● Task goal
Which lines below fall between the one containing "Ir4In3Pb3 (P2/m) was" and the one containing "CoPt4Ni3Si4 (Pm) (-1.5%"? Repeat them exactly, counting both of those lines, and add nothing else.

Collected data entries:
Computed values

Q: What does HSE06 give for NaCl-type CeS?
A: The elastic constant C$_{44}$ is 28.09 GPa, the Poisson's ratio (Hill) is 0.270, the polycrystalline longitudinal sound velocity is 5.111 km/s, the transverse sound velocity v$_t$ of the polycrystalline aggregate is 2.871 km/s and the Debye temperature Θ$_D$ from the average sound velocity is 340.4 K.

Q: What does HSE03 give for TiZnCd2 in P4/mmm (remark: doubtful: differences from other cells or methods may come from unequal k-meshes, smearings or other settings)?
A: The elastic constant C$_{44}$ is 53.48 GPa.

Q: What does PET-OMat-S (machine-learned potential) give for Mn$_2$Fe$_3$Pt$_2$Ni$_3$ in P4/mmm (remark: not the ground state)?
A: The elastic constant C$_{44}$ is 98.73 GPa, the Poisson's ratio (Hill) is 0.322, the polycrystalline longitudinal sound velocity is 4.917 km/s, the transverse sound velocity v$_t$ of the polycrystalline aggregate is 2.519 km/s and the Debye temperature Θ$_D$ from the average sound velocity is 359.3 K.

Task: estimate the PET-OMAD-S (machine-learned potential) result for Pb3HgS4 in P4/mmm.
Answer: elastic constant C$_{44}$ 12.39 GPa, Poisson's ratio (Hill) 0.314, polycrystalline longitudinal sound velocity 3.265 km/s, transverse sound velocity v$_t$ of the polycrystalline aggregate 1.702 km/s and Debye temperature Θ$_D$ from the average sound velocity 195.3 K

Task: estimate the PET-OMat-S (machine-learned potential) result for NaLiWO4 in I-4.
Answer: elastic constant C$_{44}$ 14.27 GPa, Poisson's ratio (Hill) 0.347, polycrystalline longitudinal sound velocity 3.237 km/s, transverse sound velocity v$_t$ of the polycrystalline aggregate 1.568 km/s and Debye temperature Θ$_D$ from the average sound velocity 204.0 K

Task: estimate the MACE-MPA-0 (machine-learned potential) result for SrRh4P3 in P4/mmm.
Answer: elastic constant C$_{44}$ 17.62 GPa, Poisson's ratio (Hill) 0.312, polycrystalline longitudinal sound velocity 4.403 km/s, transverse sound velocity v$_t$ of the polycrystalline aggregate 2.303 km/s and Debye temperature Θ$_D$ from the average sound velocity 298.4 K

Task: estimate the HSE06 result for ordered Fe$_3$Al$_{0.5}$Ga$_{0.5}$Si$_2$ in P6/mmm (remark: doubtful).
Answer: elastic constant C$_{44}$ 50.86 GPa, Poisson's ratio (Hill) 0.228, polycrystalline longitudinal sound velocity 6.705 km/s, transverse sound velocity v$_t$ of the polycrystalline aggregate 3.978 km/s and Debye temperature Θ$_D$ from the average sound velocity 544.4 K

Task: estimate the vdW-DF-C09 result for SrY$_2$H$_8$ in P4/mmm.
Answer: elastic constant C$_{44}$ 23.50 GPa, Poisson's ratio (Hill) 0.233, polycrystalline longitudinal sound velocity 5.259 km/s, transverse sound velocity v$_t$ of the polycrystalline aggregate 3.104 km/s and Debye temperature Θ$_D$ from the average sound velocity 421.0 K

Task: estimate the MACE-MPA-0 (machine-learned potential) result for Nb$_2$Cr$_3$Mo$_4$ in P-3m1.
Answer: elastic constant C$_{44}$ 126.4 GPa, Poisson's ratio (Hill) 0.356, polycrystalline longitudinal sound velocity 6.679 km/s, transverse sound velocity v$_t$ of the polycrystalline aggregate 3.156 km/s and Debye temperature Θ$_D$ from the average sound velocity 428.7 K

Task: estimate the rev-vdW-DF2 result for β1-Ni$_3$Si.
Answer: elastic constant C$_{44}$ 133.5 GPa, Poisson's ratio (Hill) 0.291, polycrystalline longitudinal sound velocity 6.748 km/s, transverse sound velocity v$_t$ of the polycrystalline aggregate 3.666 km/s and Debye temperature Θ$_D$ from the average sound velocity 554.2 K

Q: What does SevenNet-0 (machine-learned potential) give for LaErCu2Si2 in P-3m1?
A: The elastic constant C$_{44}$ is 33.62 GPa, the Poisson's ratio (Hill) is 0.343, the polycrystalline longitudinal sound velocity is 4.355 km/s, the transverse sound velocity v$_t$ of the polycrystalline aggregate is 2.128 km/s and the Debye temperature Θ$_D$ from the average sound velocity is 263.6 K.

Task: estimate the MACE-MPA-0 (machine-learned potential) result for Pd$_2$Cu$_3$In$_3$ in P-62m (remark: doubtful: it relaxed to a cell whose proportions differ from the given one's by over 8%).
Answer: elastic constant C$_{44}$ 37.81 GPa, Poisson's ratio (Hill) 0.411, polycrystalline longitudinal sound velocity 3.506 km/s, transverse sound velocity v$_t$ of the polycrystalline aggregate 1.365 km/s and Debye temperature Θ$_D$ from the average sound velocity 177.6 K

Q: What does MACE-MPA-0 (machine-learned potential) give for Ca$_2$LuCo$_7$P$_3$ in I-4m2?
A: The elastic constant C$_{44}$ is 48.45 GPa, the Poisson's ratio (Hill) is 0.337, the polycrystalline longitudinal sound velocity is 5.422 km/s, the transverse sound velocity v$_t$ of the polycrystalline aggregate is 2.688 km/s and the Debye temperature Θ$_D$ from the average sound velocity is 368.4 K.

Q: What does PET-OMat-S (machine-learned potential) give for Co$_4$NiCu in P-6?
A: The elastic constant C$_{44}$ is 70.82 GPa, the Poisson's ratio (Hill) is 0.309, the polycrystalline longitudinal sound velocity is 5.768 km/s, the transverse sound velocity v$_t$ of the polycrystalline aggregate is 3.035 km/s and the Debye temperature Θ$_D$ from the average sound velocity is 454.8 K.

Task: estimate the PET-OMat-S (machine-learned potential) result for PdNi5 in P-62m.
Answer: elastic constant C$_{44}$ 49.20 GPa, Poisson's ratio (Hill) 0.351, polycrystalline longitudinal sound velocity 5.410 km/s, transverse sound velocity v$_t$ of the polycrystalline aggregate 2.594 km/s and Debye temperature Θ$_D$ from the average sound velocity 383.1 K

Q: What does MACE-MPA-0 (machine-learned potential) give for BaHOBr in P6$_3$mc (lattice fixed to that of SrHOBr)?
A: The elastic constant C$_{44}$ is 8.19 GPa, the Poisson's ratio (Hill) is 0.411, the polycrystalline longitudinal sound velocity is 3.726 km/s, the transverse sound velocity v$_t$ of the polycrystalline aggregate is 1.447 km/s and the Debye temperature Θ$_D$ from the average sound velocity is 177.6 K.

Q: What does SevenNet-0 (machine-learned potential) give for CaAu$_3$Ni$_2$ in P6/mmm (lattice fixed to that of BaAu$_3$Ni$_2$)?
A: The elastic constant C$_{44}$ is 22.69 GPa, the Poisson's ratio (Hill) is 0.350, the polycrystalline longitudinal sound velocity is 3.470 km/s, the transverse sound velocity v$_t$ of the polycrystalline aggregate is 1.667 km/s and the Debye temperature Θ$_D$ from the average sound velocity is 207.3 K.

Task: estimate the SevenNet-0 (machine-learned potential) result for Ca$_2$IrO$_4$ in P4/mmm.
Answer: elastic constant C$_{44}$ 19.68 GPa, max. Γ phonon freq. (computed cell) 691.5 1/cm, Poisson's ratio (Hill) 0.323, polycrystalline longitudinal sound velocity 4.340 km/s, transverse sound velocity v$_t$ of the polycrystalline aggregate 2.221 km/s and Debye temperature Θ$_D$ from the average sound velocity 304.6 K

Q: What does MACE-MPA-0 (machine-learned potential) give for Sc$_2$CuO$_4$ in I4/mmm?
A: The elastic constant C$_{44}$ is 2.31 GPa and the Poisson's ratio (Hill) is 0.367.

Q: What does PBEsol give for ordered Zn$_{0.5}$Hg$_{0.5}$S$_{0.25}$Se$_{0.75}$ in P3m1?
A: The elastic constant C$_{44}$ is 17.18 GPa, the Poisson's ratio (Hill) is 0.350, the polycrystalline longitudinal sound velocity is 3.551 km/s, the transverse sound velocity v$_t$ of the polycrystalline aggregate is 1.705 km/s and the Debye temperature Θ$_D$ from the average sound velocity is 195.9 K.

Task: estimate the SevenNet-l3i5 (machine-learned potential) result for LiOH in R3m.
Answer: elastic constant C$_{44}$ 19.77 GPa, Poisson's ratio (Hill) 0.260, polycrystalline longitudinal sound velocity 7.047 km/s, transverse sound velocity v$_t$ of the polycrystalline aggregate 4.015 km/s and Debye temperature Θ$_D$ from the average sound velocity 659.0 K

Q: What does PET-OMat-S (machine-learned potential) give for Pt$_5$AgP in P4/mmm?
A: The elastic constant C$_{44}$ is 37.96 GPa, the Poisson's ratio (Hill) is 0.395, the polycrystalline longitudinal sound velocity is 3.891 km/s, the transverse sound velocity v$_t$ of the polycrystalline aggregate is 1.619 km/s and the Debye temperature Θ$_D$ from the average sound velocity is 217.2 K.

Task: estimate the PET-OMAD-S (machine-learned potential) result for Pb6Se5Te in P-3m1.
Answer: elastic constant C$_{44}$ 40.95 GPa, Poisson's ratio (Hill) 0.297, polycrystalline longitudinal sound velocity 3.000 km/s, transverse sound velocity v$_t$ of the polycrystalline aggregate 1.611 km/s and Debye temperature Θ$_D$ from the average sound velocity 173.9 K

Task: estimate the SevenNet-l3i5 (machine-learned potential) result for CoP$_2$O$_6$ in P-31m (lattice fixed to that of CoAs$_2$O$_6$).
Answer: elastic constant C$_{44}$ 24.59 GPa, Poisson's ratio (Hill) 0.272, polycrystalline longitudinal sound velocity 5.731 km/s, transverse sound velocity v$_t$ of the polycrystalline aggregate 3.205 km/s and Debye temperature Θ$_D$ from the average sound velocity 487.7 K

--

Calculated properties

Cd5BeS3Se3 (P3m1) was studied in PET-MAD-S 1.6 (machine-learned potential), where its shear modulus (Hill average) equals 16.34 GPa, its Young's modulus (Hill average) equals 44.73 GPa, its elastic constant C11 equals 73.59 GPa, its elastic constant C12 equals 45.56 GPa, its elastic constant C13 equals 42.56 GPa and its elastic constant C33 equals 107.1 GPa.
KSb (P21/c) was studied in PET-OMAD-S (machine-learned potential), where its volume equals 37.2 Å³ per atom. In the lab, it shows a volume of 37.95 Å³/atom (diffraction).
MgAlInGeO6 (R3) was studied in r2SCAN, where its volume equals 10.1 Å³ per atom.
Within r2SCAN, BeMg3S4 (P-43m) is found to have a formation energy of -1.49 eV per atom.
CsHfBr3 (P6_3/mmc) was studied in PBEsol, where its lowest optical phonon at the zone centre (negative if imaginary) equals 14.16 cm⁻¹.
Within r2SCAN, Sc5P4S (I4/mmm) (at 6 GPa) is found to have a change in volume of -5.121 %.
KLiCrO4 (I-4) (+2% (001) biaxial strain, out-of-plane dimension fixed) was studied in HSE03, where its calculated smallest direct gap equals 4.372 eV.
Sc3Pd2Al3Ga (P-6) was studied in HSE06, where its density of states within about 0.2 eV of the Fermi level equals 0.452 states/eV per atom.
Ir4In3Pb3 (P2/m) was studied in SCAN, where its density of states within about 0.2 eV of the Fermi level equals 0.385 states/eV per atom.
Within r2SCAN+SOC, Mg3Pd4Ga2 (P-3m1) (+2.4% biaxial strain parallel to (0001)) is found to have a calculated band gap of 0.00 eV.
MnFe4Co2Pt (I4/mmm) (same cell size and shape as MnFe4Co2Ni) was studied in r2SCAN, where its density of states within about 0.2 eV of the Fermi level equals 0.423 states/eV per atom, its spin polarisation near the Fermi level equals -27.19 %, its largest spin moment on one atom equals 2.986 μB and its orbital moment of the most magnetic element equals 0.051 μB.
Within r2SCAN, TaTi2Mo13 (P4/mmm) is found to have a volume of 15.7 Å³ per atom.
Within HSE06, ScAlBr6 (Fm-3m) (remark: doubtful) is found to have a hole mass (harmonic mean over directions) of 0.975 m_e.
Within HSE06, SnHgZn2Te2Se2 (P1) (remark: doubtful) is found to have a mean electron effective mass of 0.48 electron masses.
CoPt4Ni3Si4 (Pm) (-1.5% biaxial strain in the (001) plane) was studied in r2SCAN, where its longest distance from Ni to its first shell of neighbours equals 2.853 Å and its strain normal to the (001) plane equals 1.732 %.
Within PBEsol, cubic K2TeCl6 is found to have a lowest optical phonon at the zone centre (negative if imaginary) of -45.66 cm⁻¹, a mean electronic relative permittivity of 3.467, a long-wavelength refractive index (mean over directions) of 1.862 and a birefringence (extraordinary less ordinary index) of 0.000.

---

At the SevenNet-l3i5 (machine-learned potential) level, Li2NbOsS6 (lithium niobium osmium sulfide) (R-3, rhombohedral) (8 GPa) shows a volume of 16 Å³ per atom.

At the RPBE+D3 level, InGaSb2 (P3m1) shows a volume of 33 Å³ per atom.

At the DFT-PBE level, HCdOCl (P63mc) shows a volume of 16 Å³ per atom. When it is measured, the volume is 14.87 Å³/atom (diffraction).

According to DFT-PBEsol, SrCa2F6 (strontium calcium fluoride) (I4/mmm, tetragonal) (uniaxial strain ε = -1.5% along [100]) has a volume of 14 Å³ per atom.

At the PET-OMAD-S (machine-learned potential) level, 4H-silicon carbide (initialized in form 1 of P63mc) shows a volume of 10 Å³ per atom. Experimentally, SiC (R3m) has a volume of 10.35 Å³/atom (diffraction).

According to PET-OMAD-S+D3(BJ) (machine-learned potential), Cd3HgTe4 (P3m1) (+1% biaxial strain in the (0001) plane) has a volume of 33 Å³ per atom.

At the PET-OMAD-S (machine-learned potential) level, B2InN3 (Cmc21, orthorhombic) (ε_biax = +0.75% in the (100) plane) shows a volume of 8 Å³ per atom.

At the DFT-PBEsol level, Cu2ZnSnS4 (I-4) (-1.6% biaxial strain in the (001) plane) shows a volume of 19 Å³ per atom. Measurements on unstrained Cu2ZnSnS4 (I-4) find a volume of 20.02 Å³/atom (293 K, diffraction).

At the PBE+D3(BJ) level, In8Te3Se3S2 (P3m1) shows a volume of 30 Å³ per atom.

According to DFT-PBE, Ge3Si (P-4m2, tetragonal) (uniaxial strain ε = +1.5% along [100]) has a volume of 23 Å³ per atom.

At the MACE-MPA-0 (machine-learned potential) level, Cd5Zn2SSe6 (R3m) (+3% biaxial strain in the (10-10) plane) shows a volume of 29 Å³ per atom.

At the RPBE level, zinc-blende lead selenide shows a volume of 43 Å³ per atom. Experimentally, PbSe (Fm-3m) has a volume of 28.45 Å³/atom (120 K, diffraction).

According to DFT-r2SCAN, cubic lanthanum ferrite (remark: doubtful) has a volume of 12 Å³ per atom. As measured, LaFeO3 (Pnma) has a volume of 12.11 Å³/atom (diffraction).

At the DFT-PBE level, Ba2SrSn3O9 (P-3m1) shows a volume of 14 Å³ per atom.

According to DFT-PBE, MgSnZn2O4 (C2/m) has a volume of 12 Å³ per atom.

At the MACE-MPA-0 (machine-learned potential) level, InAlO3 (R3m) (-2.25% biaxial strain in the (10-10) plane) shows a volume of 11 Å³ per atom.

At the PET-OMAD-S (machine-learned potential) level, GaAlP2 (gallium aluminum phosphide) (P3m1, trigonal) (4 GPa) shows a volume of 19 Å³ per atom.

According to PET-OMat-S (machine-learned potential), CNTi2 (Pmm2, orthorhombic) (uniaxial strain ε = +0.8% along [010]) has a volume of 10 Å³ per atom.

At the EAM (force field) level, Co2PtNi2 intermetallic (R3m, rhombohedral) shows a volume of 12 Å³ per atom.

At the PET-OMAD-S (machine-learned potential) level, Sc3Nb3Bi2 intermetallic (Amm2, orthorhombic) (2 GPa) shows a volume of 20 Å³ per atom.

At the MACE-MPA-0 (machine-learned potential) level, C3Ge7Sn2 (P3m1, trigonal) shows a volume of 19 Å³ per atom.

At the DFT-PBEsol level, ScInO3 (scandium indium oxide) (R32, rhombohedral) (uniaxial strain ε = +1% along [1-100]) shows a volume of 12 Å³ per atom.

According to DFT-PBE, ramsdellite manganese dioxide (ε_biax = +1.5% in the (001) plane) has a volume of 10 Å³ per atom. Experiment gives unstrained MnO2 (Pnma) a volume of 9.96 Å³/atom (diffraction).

● Answer section
Ir4In3Pb3 (P2/m) was studied in SCAN, where its density of states within about 0.2 eV of the Fermi level equals 0.385 states/eV per atom.
Within r2SCAN+SOC, Mg3Pd4Ga2 (P-3m1) (+2.4% biaxial strain parallel to (0001)) is found to have a calculated band gap of 0.00 eV.
MnFe4Co2Pt (I4/mmm) (same cell size and shape as MnFe4Co2Ni) was studied in r2SCAN, where its density of states within about 0.2 eV of the Fermi level equals 0.423 states/eV per atom, its spin polarisation near the Fermi level equals -27.19 %, its largest spin moment on one atom equals 2.986 μB and its orbital moment of the most magnetic element equals 0.051 μB.
Within r2SCAN, TaTi2Mo13 (P4/mmm) is found to have a volume of 15.7 Å³ per atom.
Within HSE06, ScAlBr6 (Fm-3m) (remark: doubtful) is found to have a hole mass (harmonic mean over directions) of 0.975 m_e.
Within HSE06, SnHgZn2Te2Se2 (P1) (remark: doubtful) is found to have a mean electron effective mass of 0.48 electron masses.
CoPt4Ni3Si4 (Pm) (-1.5% biaxial strain in the (001) plane) was studied in r2SCAN, where its longest distance from Ni to its first shell of neighbours equals 2.853 Å and its strain normal to the (001) plane equals 1.732 %.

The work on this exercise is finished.